:: Task objective ::
According to the blog post about A Reliable Wife, how does Catherine travel when she arrives to meet Ralph for the first time?

:: Study text ::
▼▼▼

Saturday, November 27, 2010

A Reliable Wife

by Robert Goolrick


A Reliable WifeOh hi. Remember me? I thought maybe not. Honestly, I think about you often, my dear blog, and have been meaning to get back to you. Where has this year gone? Why have I been so busy? I'm not sure I can put my non-stop summer and fall into words that would make you understand why you've been neglected. But I'm back. No more excuses. I love to read and write about the books I've read. I'm ten posts behind. Today, this quiet, lovely Saturday, I vow to you to catch up on all of those reviews. I won't post them all at once, that would be silly. I'm thinking two a week for now. Maybe more. We'll see. But here goes...

Unfortunately, I resume my reviews with a crazy one. Ralph is a man who puts an ad in the newspaper for a "reliable wife." He feels he is unable to find a woman any other way, and in 1907, this may not be too unusual a method. Catherine responds to the ad and arrives by train to meet Ralph for the first time and marry him. So far it seems pretty interesting, right? Goolrick's writing style is quite smart and I was hooked from the beginning. But then the story turned dark and sinister and downright depressing. One of Ralph's greatest regrets in life is becoming estranged from his son. So he enlists his new wife to help find his son so that they can make amends. When Catherine finds the son, a series of unpredictable events begin to unfold and the book completely changes tone.

▲▲▲

:: Records supplied ::
▼▼▼

{"compound": "GaAl2As3", "space_group": "No. 119", "method": "PBE0", "remark": "doubtful: the k-mesh, or the interpolation on it, may be too coarse", "calculated minimum direct band gap [eV]": 2.698}
{"compound": "H", "space_group": "No. 139", "system": "P = 1 GPa", "method": "HISS", "calculated minimum direct band gap [eV]": 11.69, "measured": "H2 (solid, P63/mmc) at ambient pressure: optical gap 11.1 eV (solid hydrogen, absorption edge, approximate)"}
{"compound": "Ba2Sc2O5", "space_group": "C2/m", "method": "MACE-MPA-0 (machine-learned potential)", "ΔH_f [eV/atom]": -3.23}
{"compound": "HgZn5S6", "space_group": "P3m1", "method": "GGA-PBEsol", "lowest optical phonon frequency at Γ (imaginary shown as negative) [cm^-1]": 25.14}
{"compound": "CaMgTe2", "space_group": "No. 166", "system": "under biaxial strain of -3.6% in the (0001) plane", "method": "GGA-PBEsol", "mean atomic volume [Å^3/atom]": 27.1}
{"compound": "BaCaPd4Zn4", "space_group": "Cmmm", "method": "GGA-PBEsol", "mean atomic volume [Å^3/atom]": 19.4}
{"compound": "InTaO4", "space_group": "Cmmm", "system": "+4.5% shear strain between [010] and [100]", "method": "GGA-PBEsol", "remark": "without LO-TO splitting", "top zone-centre optical mode [cm^-1]": 790, "measured": "unstrained InTaO4 (P2/c): highest zone-centre phonon 829 cm⁻¹ (powder, Raman scattering)"}
{"compound": "Sr3OS2", "space_group": "No. 164", "method": "WC", "hole conductivity effective mass (directional harmonic mean) [m_0]": 0.552}
{"compound": "PbPtO4", "space_group": "I41md", "method": "r²SCAN", "remark": "doubtful", "electron effective mass [m_0]": 0.34}
{"compound": "Ti3Nb3C4Si2", "space_group": "No. 156", "method": "GGA-PBEsol", "lowest optical phonon frequency at Γ (imaginary shown as negative) [cm^-1]": 80.27, "ab-plane electron-phonon resistivity at 300 K [μΩ·cm]": 19.24, "phonon contribution to the c-axis resistivity at 300 K [μΩ·cm]": 54.52, "dimensionless electron–phonon coupling λ_el-ph": 0.388, "electronic mean free path ℓ at 300 K [nm]": 7.984}
{"compound": "MgCdO2", "space_group": "No. 122", "method": "r²SCAN", "ρ_calc [g/cm³]": 5.061, "average nearest-neighbor distance ⟨d_NN⟩ [Å]": 2.028, "unit-cell parameter a [Å]": 4.856, "c-axis lattice parameter [Å]": 9.390, "shortest distance between cadmium and a neighbouring atom [Å]": 2.202}
{"compound": "NaLiSn2F6", "space_group": "No. 146", "method": "LDA", "electron effective mass [m_0]": 0.65}
{"compound": "ZrMoCo4", "space_group": "No. 216", "method": "r2SCAN+rVV10", "calculated VBM–CBM gap [eV]": 0.00}
{"compound": "Cu3Au3Ga2", "space_group": "No. 69", "method": "WC", "electronic DOS in a window of about ±0.4 eV centered on the Fermi energy [states/eV per atom]": 0.319}
{"compound": "HfPdNiGa", "space_group": "No. 216", "method": "LDA", "ΔH_f [eV/atom]": -0.65}
{"compound": "Cu8Ge", "space_group": "No. 139", "method": "optB88-vdW", "electronic DOS in a window of about ±0.4 eV centered on the Fermi energy [states/eV per atom]": 0.288}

▲▲▲

:: Solution for this task ::
She arrives by train.